Source passage:
+===+

Who is to blame for this unfortunate estrangement of siblings? A certain Englishman and a certain Frenchman. The Englishman was the last king before William, known as Edward the Confessor. Edward's conception of religion led him to believe that he would be more blessed by God if he remained chaste throughout his life. Maybe he felt personally blessed, but his failure to father an heir proved a curse to England. Upon his death, a vicious war of succession broke out. It was won by William, Duke of Normandy, who had a real, though weak, claim to the throne. As William was French, he brought in a great many Frenchmen to help him rule his new kingdom. Over the course of the next few centuries, the hardy Anglo-Saxon language came under the strong influence of the newly prestigious Norman dialect of French, the language of the nobility. This affected English phonology, morphology and, most especially, its lexicon.

The phonological changes in English were not severe enough to cause a great deal of difficulty with relation to German. The main effect was that certain sounds that had previously been allophones (variants conditioned by the sounds around them) became distinct phonemes. Thus, f and v used to be variants of a single phoneme (a sound considered "the same" by native speakers of a language). The f sound was used at the beginning or end of a word, or within a word before a voiceless consonant. The v sound was used inside a word between vowels or before a voiced consonant. The same conditions applied to s and z, voiced th as in "the" and voiceless th as in "thin." In French, though f and v, s and z were distinctive phonemes, that is, these sounds could distinguish one word from another. This came to be the case in English as well. This is why, in Old English, in the word heofon the letter "f" was pronounced like the "v" of the modern English equivalent, heaven.

Changes in morphology, that is, word structure, were much more noticeable and did create serious difficulties for English speakers learning German. Noun plurals, in particular, became simplified. The consonant s, with phonologically conditioned variant pronunciations, became the almost universal marker of plurality. It had served as the plural in some cases in some declensions in Old English, but the fact that this was apparently the most common plural ending in Norman French no doubt helped make it the standard in English. Also, the highly simplified French case system helped English lose all morphological noun cases except the genitive (the possessive "apostrophe s" of Modern English). German, on the other hand, has retained its complex case system up to the present day. This creates considerable difficulties for English speakers learning German.

+===+

In the passage on how Norman French changed English, which consonant became the almost universal marker of plural nouns?

Source material:
+===+

LaIrO3 (Pnma) by HSE06 → calculated band gap 2.30 eV
monoclinic PSe2 (P21) by phonons at Γ and the response to a field (r2SCAN+rVV10) → static dielectric constant ε_s (AMSET input) 9.8, effective polar-mode energy E_po 14 meV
| compound | space group | case | method | remark | top optical phonon [cm⁻¹] | lab value |
|---|---|---|---|---|---|---|
| Cs2MgH4 | I4/mmm | - | DFT (PBEsol) | without LO-TO splitting | 1029 | - |
| Cu2Ge4Sb5As | Cm | - | DFT (r2SCAN) | without LO-TO splitting | 248 | - |
| chalcopyrite copper indium sulfide | - | at 4.5 GPa | DFT (r2SCAN) | without LO-TO splitting | 347 | CuInS2 (I-42d) at ambient pressure: highest zone-centre phonon 328 cm⁻¹ (infrared spectroscopy) |
| WPt2SSe5 | P3m1 | - | r2SCAN+rVV10 | without LO-TO splitting | 330 | - |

First-principles data

Crystal & Symmetry & Theory & Shear elastic modulus [GPa] & Elastic modulus [GPa] \\
\hline
monoclinic FeTaO₄ & P2/c & r²SCAN+U+rVV10 & 50.2 & 138 \\
rhombohedral BiTe₃ & R-3m & r²SCAN+rVV10 & 18 & 44 \\
rhombohedral Y₃Ni₂Al₃O₁₂ & R-3 & r2SCAN meta-GGA & 79 & 206 \\
tetragonal TiCrMnC & P4/nmm & r2SCAN meta-GGA & 119 & 271 \\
Compound & Space group & Theory & Result \\
\hline
La2Pd4InGa & P-3m1 & r2SCAN meta-GGA & nearest neighbours (Pd–Ga) 2.71 Å; nearest neighbours (Pd–In) 2.73 Å; nearest neighbours (La–Pd) 2.97 Å \\
AgSbSBr2 & Cmcm & r2SCAN+rVV10 & nearest neighbours (Ag–S) 2.52 Å; nearest neighbours (Sb–S) 2.57 Å; nearest neighbours (Sb–Br) 2.86 Å \\
Hf$_2$Rb$_5$F$_{13}$ & C2/m & r2SCAN meta-GGA & nearest neighbours (Hf–F) 2.04 Å; nearest neighbours (Rb–F) 2.69 Å \\
NaZnPO4 & P21/c & r2SCAN meta-GGA & nearest neighbours (P–O) 1.53 Å; nearest neighbours (Zn–O) 1.93 Å; nearest neighbours (Na–O) 2.28 Å \\
Ag$_3$Y$_3$Ge$_2$Si & P-62m & r2SCAN meta-GGA & nearest neighbours (Ag–Si) 2.72 Å; nearest neighbours (Ag–Ge) 2.74 Å; nearest neighbours (Y–Si) 2.96 Å \\
AlCrNbC & P6$_3$mc & r2SCAN meta-GGA & nearest neighbours (Cr–C) 2.00 Å; nearest neighbours (Nb–C) 2.19 Å; nearest neighbours (Cr–Al) 2.76 Å \\
Pt$_6$Ca$_2$As & C2/m & r2SCAN meta-GGA & nearest neighbours (Pt–As) 2.46 Å; nearest neighbours (Ca–Pt) 2.95 Å \\
IrY$_6$Se$_3$S$_2$ & C2/m & r2SCAN meta-GGA & nearest neighbours (Y–Ir) 2.72 Å; nearest neighbours (Y–S) 2.75 Å; nearest neighbours (Y–Se) 2.89 Å \\
Rb3TlO3 & P21/c & r2SCAN meta-GGA & nearest neighbours (Tl–O) 2.12 Å; nearest neighbours (Rb–O) 2.70 Å \\
CeUZn2Sb2O2 & P4mm & r2SCAN meta-GGA & nearest neighbours (U–O) 2.36 Å; nearest neighbours (Ce–O) 2.41 Å; nearest neighbours (Zn–Sb) 2.71 Å \\
Tl2PoBr6 & P21/c & r2SCAN+rVV10 & nearest neighbours (Po–Br) 2.77 Å; nearest neighbours (Tl–Br) 3.34 Å \\
Ra₂YCu₂CoO₇ & Pmmm & r2SCAN+U & nearest neighbours (Co–O) 1.80 Å; nearest neighbours (Cu–O) 1.95 Å; nearest neighbours (Y–O) 2.40 Å; nearest neighbours (Ra–O) 2.78 Å \\
ZnRhY$_2$ & P4/mmm & r2SCAN meta-GGA & nearest neighbours (Y–Rh) 2.97 Å; nearest neighbours (Y–Zn) 3.08 Å \\
CuMgCa$_4$ & F-43m & r2SCAN meta-GGA & nearest neighbours (Ca–Cu) 2.99 Å; nearest neighbours (Mg–Mg) 3.19 Å; nearest neighbours (Ca–Mg) 3.57 Å \\
Rh$_5$HfY$_4$ & P4/mmm & r2SCAN meta-GGA & nearest neighbours (Hf–Rh) 2.80 Å; nearest neighbours (Y–Rh) 2.92 Å \\
ZnIr$_2$LaCa & Imm2 & r2SCAN meta-GGA & nearest neighbours (Ir–Zn) 2.62 Å; nearest neighbours (La–Ir) 3.01 Å; nearest neighbours (Ca–Ir) 3.02 Å \\
TcSi & P2$_1$3 & r2SCAN meta-GGA & nearest neighbours (Tc–Si) 2.38 Å \\
AgSb & C2/m & r2SCAN meta-GGA & nearest neighbours (Sb–Sb) 2.91 Å; nearest neighbours (Ag–Sb) 2.92 Å \\
KGdP4O12 & P21 & r2SCAN meta-GGA & nearest neighbours (P–O) 1.48 Å; nearest neighbours (Gd–O) 2.32 Å; nearest neighbours (K–O) 2.76 Å \\
In$_3$MgSr$_3$ & C2/m & r2SCAN meta-GGA & nearest neighbours (Mg–In) 2.93 Å; nearest neighbours (In–In) 2.94 Å; nearest neighbours (Sr–In) 3.50 Å \\
Zr$_2$HfAs$_2$ & P4/mbm & r2SCAN meta-GGA & nearest neighbours (Zr–As) 2.73 Å; nearest neighbours (Hf–As) 2.77 Å \\
ordered La$_2$ZnIn$_{0.5}$Al$_{0.5}$ & R-3m & r2SCAN meta-GGA & nearest neighbours (La–Al) 3.24 Å; nearest neighbours (La–Zn) 3.24 Å; nearest neighbours (La–In) 3.35 Å \\
WYSr$_2$O$_6$ & P2$_1$/c & r2SCAN+U & nearest neighbours (W–O) 1.93 Å; nearest neighbours (Y–O) 2.22 Å; nearest neighbours (Sr–O) 2.51 Å \\
Ta$_2$AgLaO$_7$ & I-4m2 & r2SCAN meta-GGA & nearest neighbours (Ta–O) 1.79 Å; nearest neighbours (Ag–O) 2.35 Å; nearest neighbours (La–O) 2.67 Å \\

+===+

Task output: The consonant s.